Some challenged laws, however, call for what is called a “heightened scrutiny” by the courts. When the statute in question burdens a “fundamental right” or a “suspect class”, it must pass a more rigorous test in order to satisfy the constitutions. The goal or purpose being sought must be deemed a “compelling state interest” and the means implemented toward that goal must be “narrowly tailored” toward that end.
There are a couple different potential remedies that flow from the constitutional violations found by this Court and there is one overarching practicality. That practical consideration is that all parties have stipulated that review of this case by the State Supreme Court will occur and be expeditiously pursued. That body will, as it should, write indelibly on the same slate on which this Court has been scratching. Whether it agrees with some, all or none of what this Court has said, there can be no doubt that the Supreme Court will clearly articulate to the parties, to the legislature and to the public what should next occur. It also may well be that during the pendency of this appellate review, the legislature will enact some changes in the laws that could impact the Supreme Court’s analysis.
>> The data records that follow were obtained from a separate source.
When amorphous indium zinc oxide (In:Zn = 1:5 in atomic ratio) with interstitial chlorine (charge -1, as a chloride ion, with Cl bonded to Zn at 2.44 Å, Zn at 2.59 Å, In at 2.72 Å, Zn at 2.78 Å) is calculated with DFT (r2SCAN) (remark: a learned potential made the glass), the maximum harmonic wavenumber ν̃_max of the defect atoms, host held fixed is 244 cm-1 and the net atomic charge of that Cl from Bader analysis is -0.68 e.
We ran r2SCAN+rVV10 on the reaction Mg(C5H5)2(g) → MgC5H5* + C5H5* (dissociative adsorption; MgC5H5 goes to the As atom and C5H5 to the Al atom) at two bonded surface atoms (bare Al and bare As) on clean AlAs(110) (1.36 nm² cell) (remark: this method missed its lab check on barriers; the saddle covers only part of the step) and found that its ΔE‡ (from the adsorbed state) is 0.12 eV and its saddle-point energy relative to the separated reactants is -0.95 eV.
When an O atom (of a hydroxyl; neighbours Ga at 1.90 Å (which has 4 O), In at 2.25 Å (6 O); H at 0.988 Å; 0.99 Å from the defect) at interstitial H (charge -1; as a hydroxyl; nearest metals Ga at 2.4 Å, In at 2.6 Å, Ga at 2.7 Å, Zn at 2.8 Å and In at 3.3 Å) in amorphous InGaZnO4 is calculated with HSE06 ΔSCF on r2SCAN geometries (remark: a learned potential made the glass; it may ionize in a larger cell; metals trap two of the electrons, and in HSE06 such forms are almost never as stable as charge +1; without the cell's charged background, about 0.2 eV higher per unit of positive charge), the O 1s core-level shift (CLS) from the mean O binding energy in the pristine film is 1.41 eV.
We ran transition-state theory on optB88-vdW//r2SCAN+rVV10 on MoO2Cl2 adsorbed on TiN(111), with a full layer of O in the places of the next N, and H on one O in three (0.93 nm² cell, gas at 10 Pa) (remark: not checked against measurements; crowded by its periodic images; the adsorbed molecule is an ion) and found that its log₁₀ of the equilibrium fractional surface coverage of the undissociated molecule at 250 °C, reactions excluded is -2.4.
We ran PBE0-D3(BJ)/SMD//B3LYP-D4 on Si–F cleavage through NH3-assisted water attack on Si(OH)3-F in aqueous solution (1 M etchant, 3 more waters treated explicitly, associative channel) (remark: this method missed its lab check) and found that its Gibbs free energy of activation ΔG‡ at 25 °C for the greatest climb from the reactants or any previously reached minimum is 38.3 kJ mol⁻¹ and its lg(k/s⁻¹) per bond from Eyring theory at 25 °C and c(etchant) = 1 mol/L is 6.1.
When Sc migration by the vacancy mechanism in wurtzite GaN in P63mc (path: the lowest for long-range travel within one plane, on Ga's site, paired with a vacancy of Ga, charge -3) is calculated with DFT (r2SCAN) (remark: a rival form or path lies close; not checked against measurements), the migration volume (positive if pressure raises the barrier) is -2.0 Å3, the slope of migration energy vs. tensile biaxial strain in the (001) plane is 106 meV/%, the minimum strain derivative of the migration barrier over orientations, uniaxial stress along [100] (tensile strain positive) is -22 meV/% and the max. dE_m/dε over orientations (uniaxial stress ∥ [100], tensile ε > 0) is 137 meV/%.
When SrPt2As2 in P4/nmm (r2SCAN structure) is calculated with DFT (r2SCAN), the a-axis ρ₀λ figure of merit in the constant-mean-free-path approximation is 12.0 ×10⁻¹⁶ Ω m², the ρ₀λ product along c (constant mean free path approximation) is 45.1 ×10⁻¹⁶ Ω m² and the constant-mean-free-path ρλ (harmonic mean over the three principal axes) is 15.9 ×10⁻¹⁶ Ω m².
We ran rev-vdW-DF2 on atomic Si adsorbed on Si-terminated CoSi2(111) and found that its shortest silicon-silicon bond from adsorbate to surface is 2.55 angstrom and its closest Si(ads)–Co(surf) contact is 2.76 angstrom.
We ran BEEF-vdW on rev-vdW-DF2 geometries on an ordered monolayer of the phosphonic acid C12H27O3P (R-PO(OH)2 → RPO3H* + ½ H2, R = dodecyl) on clean copper (100) surface (grafting density 4.51 molecules/nm², 2 per simulation cell) (remark: not checked against measurements) and found that its reaction energy per molecule relative to the uncoated surface and gas-phase molecules (negative = favorable) is -2.03 eV and its work function of the bare surface is 4.73 eV.
When the reaction O-H* + SiMe2(nBu)(NMe2) → O-SiMe2(nBu)* + HNMe2 (SiMe2(nBu)(NMe2) = butyl(dimethylamino)dimethylsilane) on methyl-terminated amorphous SiO2 with residual OH (2.8 Si-CH3 and 1.4 OH per nm²), a model of SiOCH (surface cell area 1.45 nm², p = 10 Pa) is calculated with transition-state theory on ωB97M-V//r2SCAN+rVV10 (remark: r2SCAN+rVV10 missed its lab check on sticking probabilities; one patch of a glass that a learned potential made; the slab may have a lower form), the log10 of the net turnover frequency in s⁻¹ at 150 °C, neglecting competing reactions is 1.2, the log10 of the net turnover frequency in s⁻¹ at 250 °C, neglecting competing reactions is 0.2, the log10 of the net turnover frequency in s⁻¹ at 350 °C, neglecting competing reactions is -0.4 and the log10 of the net turnover frequency in s⁻¹ at 450 °C, neglecting competing reactions is -0.8.
When the reaction Mo((CH3)3CN)2(CH3)Cl* → Mo((CH3)3CN)2Cl* + CH3* on Mo(110) is calculated with rev-vdW-DF2 (remark: this method missed its lab check; a ligand is bound by another atom than usual; further bonds break past the saddle), the intrinsic activation energy of the surface step, from the adsorbed reactant is 0.18 eV.
When the aqueous cleavage of the Si-Ge bond of SiH-Ge at a corner of a ten-atom cage cut from silicon and capped with H, as on a (111) face, with Si elsewhere (a cluster model of SiGe) by OH⁻ (3 extra explicit H2O, [etchant] = 1 M, direct route, no adduct) is calculated with ωB97M-V/SMD//B3LYP-D4 (remark: this method missed its lab check), the electronic energy ΔE of the prereaction complex referenced to the free reactants is -25.2 kJ mol⁻¹, the electronic energy of the first transition state relative to the separated reactants (Si-O forms, Si-Ge breaks and H transfer) is -0.9 kJ/mol, the electronic energy of the post-cleavage intermediate (new group on the central atom) minus the sum of the electronic energies of the isolated reactants is -61.6 kJ mol⁻¹, the electronic energy of the hydrogen-transfer transition state (TS2) referenced to the infinitely separated reactants is -10.7 kJ mol⁻¹ and the electronic energy ΔE of the product complex referenced to the free reactants is -87.6 kJ mol⁻¹.
We ran r2SCAN molecular dynamics on the recoil ejection of Cl from the surface of bare p(2×2) buckled-dimer (100) surface of silicon modified by adding 3.4 chlorine atoms per square nanometer (Cl recoil perpendicular to and away from the surface, outermost site, 1 Cl–Si surface bond, cell area 1.18 nm², 0 K) (remark: not checked against measurements) and found that its estimated kinetic energy remaining in the outward motion of Cl once free of the surface, given a recoil of 5.085 eV is 0.04 eV and its estimated kinetic energy remaining in the outward motion of Cl once free of the surface, given a recoil of 5.998 eV is 1.29 eV.
When vacancy-compensated Ca-doped Hf0.5Zr0.5O2 in the antipolar Pbca structure, 3.12% Ca on cation sites, 1.56% V_O on O sites (film constrained in plane to the (111) net of the polar phase, biaxially strained by +1%, own lowest-energy orientation, alloy modeled by one Zr16Hf15CaO63 SQS) is calculated with r2SCAN+rVV10, the CN_eff(Ca) is 6.1, the average length of bonds to Ca is 2.320 angstrom, the CN_eff(Hf) is 6.7, the average length of bonds to Hf is 2.137 angstrom, the CN_eff(Zr) is 6.7 and the average length of bonds to Zr is 2.155 angstrom.
We ran r2SCAN+rVV10 on a substrate-free ZrO2 film with a thickness of 8 cation layers, cut parallel to the (011) plane of the polar Pca21 crystal (biaxially strained by +1.5%, positive and negative faces capped with OH⁻ and H⁺ respectively, 1 of each per 39 Å² cell, polar axis [001]) (remark: not checked against measurements) and found that its interlayer spacing between cation layers 7 and 8 (numbered from the positively polarized surface) is 1.569 angstrom.
We ran optB88-vdW//rev-vdW-DF2 on CO(ads) on Ru(0001) (slab area 1.02 × 10⁻¹⁴ cm² per cell) (remark: the surface itself rearranges; at best metastable in rev-vdW-DF2; a forced packing, past saturation) and found that its average adsorption energy per adsorbate at a coverage of 19.6 nm⁻² (negative if bound) is -0.30 eV.
We ran DD-PBE0 on HSE06 geometries on V_O in monoclinic Ga2O3 (charge +1, spin 1/2, on the O site with 3 Ga at a mean 1.91 Å, about Cs symmetry, nucleus: Ga with 5 O at 1.90 to 2.03 Å, 3.49 Å from the atom with the most spin, mean of 2 alike) (remark: this charge is never the stable one) and found that its e²qQ/h for ⁶⁹Ga is 28.7 MHz and its integrated spin magnetization in the atom's Voronoi volume is 0.070 electrons.
When N(CH3)2 adlayer on the Al-terminated θ-CuAl2(001) surface (slab area 1.46 × 10⁻¹⁴ cm² per cell) is calculated with rev-vdW-DF2 (remark: the surface itself rearranges), the WF at 4.8 per nm² is 2.85 eV, the average net Bader charge on each adsorbate at 4.8 nm^-2 is -0.89 e, the WF at 5.5 per nm² is 3.11 eV and the average net Bader charge on each adsorbate at 5.5 nm^-2 is -0.86 e.
When the gas-phase ion-pair formation e⁻ + GaPhCl2 → GaCl2⁻ + Ph⁺ + e⁻ is calculated with B2GP-PLYP-D3(BJ)//ωB97X-D3(BJ) (remark: not checked against measurements), the reaction threshold energy from thermochemistry at 0 K is 8.91 eV.
When the gas-phase reaction BiMe2(OiPr) → BiMe2 + OiPr is calculated with PBE0-D3(BJ) (remark: not checked against measurements), the bond dissociation enthalpy (BDE) at 298 K is 244.2 kJ mol⁻¹ and the reaction entropy at 298 K and 1 bar is 174 J/(mol K).
When substitutional Ge on the B site next to V_N in suspended monolayer h-BN is calculated with hybrid DFT (HSE06) (remark: such sites, shapes and spins missed their lab check), the N_↑ − N_↓ (q = 0) is 0.0 μB, the shortest Ge–N bond length, charge state 0 is 1.88 angstrom, the net atomic charge of Ge from Bader analysis, charge state 0 is 1.08 e, the N_↑ − N_↓ (q = -1) is 1 μB, the shortest Ge–N bond length, charge state -1 is 1.92 angstrom and the net atomic charge of Ge from Bader analysis, charge state -1 is 0.88 e.
When cleavage along the (01-12) plane of AlN in P6_3mc (wurtzite structure, a corrugated cut whose sides interlock by 0.61 Å, with N outermost on both sides) is calculated with r2SCAN+rVV10 on r2SCAN geometries (remark: not checked against measurements; may depend on the slab's thickness; this cut was chosen for its relaxed work, and a flat one may break fewer bonds), the sum of the unrelaxed surface energies of the two cleavage faces (γ_1 + γ_2) is 9.49 J/m2.
We ran r2SCAN+rVV10 with spin–orbit coupling on Ta on Pt's site in free-standing monolayer 1T-PtSe2 (remark: such values missed their lab check) and found that its charge-state transition level (0/+) referenced to the VBM is 0.67 eV, its charge-state transition level (0/+) under the CBM is 0.73 eV, its defect level ε(+1/0) with respect to the vacuum level is -5.09 eV, its charge-state transition level (-/0) referenced to the VBM is 1.51 eV, its charge-state transition level (-/0) under the CBM is -0.11 eV and its defect level ε(0/-1) with respect to the vacuum level is -4.24 eV.
We ran binary-encounter-Bethe (BEB) theory on Hartree-Fock orbitals with an ωB97M-V threshold on gaseous In(NEtMe)2 (name: bis(ethylmethylamido)indium) (remark: not checked against measurements; its ionization threshold is unsure) and found that its Maxwellian electron-impact ionization rate coefficient at T_e = 2 eV is 1.1e-15 m³/s, its Maxwellian electron-impact ionization rate coefficient at T_e = 3 eV is 6.4e-15 m³/s, its Maxwellian electron-impact ionization rate coefficient at T_e = 5 eV is 3.6e-14 m³/s and its Maxwellian electron-impact ionization rate coefficient at T_e = 10 eV is 1.7e-13 m³/s.
We ran RPBE//rev-vdW-DF2 on Ir(cyclo[CCH2CH2CHCHCH2CH2CH])(MeCp) adsorbed on Ir(111) precovered with 5.0 O per nm² (slab area 1.61 × 10⁻¹⁴ cm² per cell) (remark: the same calculation in rev-vdW-DF2 missed its lab check on clean surfaces) and found that its formation energy referenced to solid Ir and gas-phase CH4 and H2 is 17.48 eV and its adsorption energy penalty vs. the clean surface (positive = weaker binding) is 0.99 eV.
When the reaction OctSH → C8H17S* + H* (OctSH = 1-octanethiol) on bare W(110) (1.48 nm² cell) is calculated with r2SCAN+rVV10 (remark: crowded by its periodic images), the d_TS(S–H) of the bond cleaved in the reaction is 1.43 angstrom and the TS imaginary frequency (lower bound) is 72 cm-1.
When dissociative electron capture by gaseous SnF3Cl to give SnF2Cl⁻ and atomic fluorine is calculated with ωB97M-V//ωB97X-D3(BJ) (remark: not checked against measurements), the reaction threshold energy from thermochemistry at 0 K is 0.44 eV.
When the reaction Si-H + H2 → Si-H + H2 of one molecule with one Si-H bond in silicon (amorphous, hydrogenated, 10 at.% H, cell formula H12Si108) (at one 1.5 Å bond picked for a low product, with the attacked Si bonded to 1 H and 3 Si, and the leaving H to 1 Si) is calculated with r2SCAN+rVV10 (remark: barely checked against measurements; a learned potential made the glass; other bonds change too; probably about 0.2 eV too low, to judge by coupled cluster on molecules), the activation energy E_a from the lowest-energy pre-reaction state at the bond is 2.56 eV.
We ran DFT (r2SCAN) on an O atom (bonded to 1 In and 2 Ga; 3.68 Å from the defect) at an O vacancy holding one H (charge -1; as H on metal; the missing O was bonded to 1 In, 1 Ga and 2 Zn; nearest metals In at 1.8 Å, Zn at 2.0 Å, Zn at 2.3 Å, Ga at 2.7 Å and Ga at 3.5 Å) in In-Ga-Zn oxide (amorphous, 2:1:1 metal atomic ratio) (remark: such values missed their lab check; a learned potential made the glass; it may ionize in a larger cell; metals trap two of the electrons, and in HSE06 such forms are almost never as stable as charge +1) and found that its electric quadrupole coupling constant C_Q of the O-17 nucleus is 3.56 MHz and its EFG asymmetry parameter η is 0.71.
We ran DFT (r2SCAN) on interstitial O2 in amorphous In-Zn-O (In:Zn = 1:3) (adjacent to a void, where the charge 0 state is a triplet O2 molecule with one O bound to Zn (2.30 Å) and one bound to no metal) (remark: a learned potential made the glass; not checked against measurements, and a related check on crystals missed; one site in one model) and found that its charge-state transition level (2-/0) under the CBM is 0.23 eV, its charge-state transition level (-/0) under the CBM is 0.34 eV and its charge-state transition level (2-/-) under the CBM is 0.13 eV.
When the reaction Ta(N(CH3)2)5(g) + 3/2 [AlI3]2(g) + 2 H2(g) → Al3Ta(s) + 5 CH3NCH2(g) + 9 HI(g) is calculated with optB88-vdW//rev-vdW-DF2 (remark: this method missed its lab check, putting depositions too far uphill), the electronic energy of reaction is 16.34 eV, the free energy change of the reaction at 200 °C, 1 bar of each gas is 8.29 eV, the free energy change of the reaction at 300 °C, 1 bar of each gas is 6.86 eV and the free energy change of the reaction at 400 °C, 1 bar of each gas is 5.44 eV.
When an intermediate of the gas-phase ligand exchange TiI4 + AlH(CH3)2 → TiHI3 + Al(CH3)2I (singlet, with both the old and the new bonds) is calculated with ωB97X-D3(BJ), the titanium–iodine distance for the bond that the reaction cleaves is 2.68 angstrom, the Mayer bond order of the Ti–I bond broken in the reaction is 0.87, the aluminum–hydrogen distance for the bond that the reaction cleaves is 1.68 angstrom, the Mayer bond order of the Al–H bond broken in the reaction is 0.40, the titanium–hydrogen distance for the bond that the reaction forms is 1.80 angstrom and the Mayer bond order of the Ti–H bond formed in the reaction is 0.51.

Since these are issues purely of law, that circumstance should not necessitate a remand without issuance of some definitive high court ruling.
Now does this sound like activism on the part of any of these three courts? Are they legislating from the bench? Or are the doing their job and viewing arguements in the light of mandated State and Constitutional law? When one takes the actual time to read through these three decisions, the answer becomes obvious.
The exact same whining and name calling took place during the period between the Perez decision in 1948 and the final Supreme Court ruling on interracial marriage, Loving v Virginia, in 1967. In fact, almost the exact same arguments were used and almost the exact same states had anti-miscegenation laws as have anti-gay marriage laws today. Is it any wonder that some of these politicians want to legislate laws making it illegal for the courts to consider cases involving gay marriage?
Truth is, they know what's going to happen.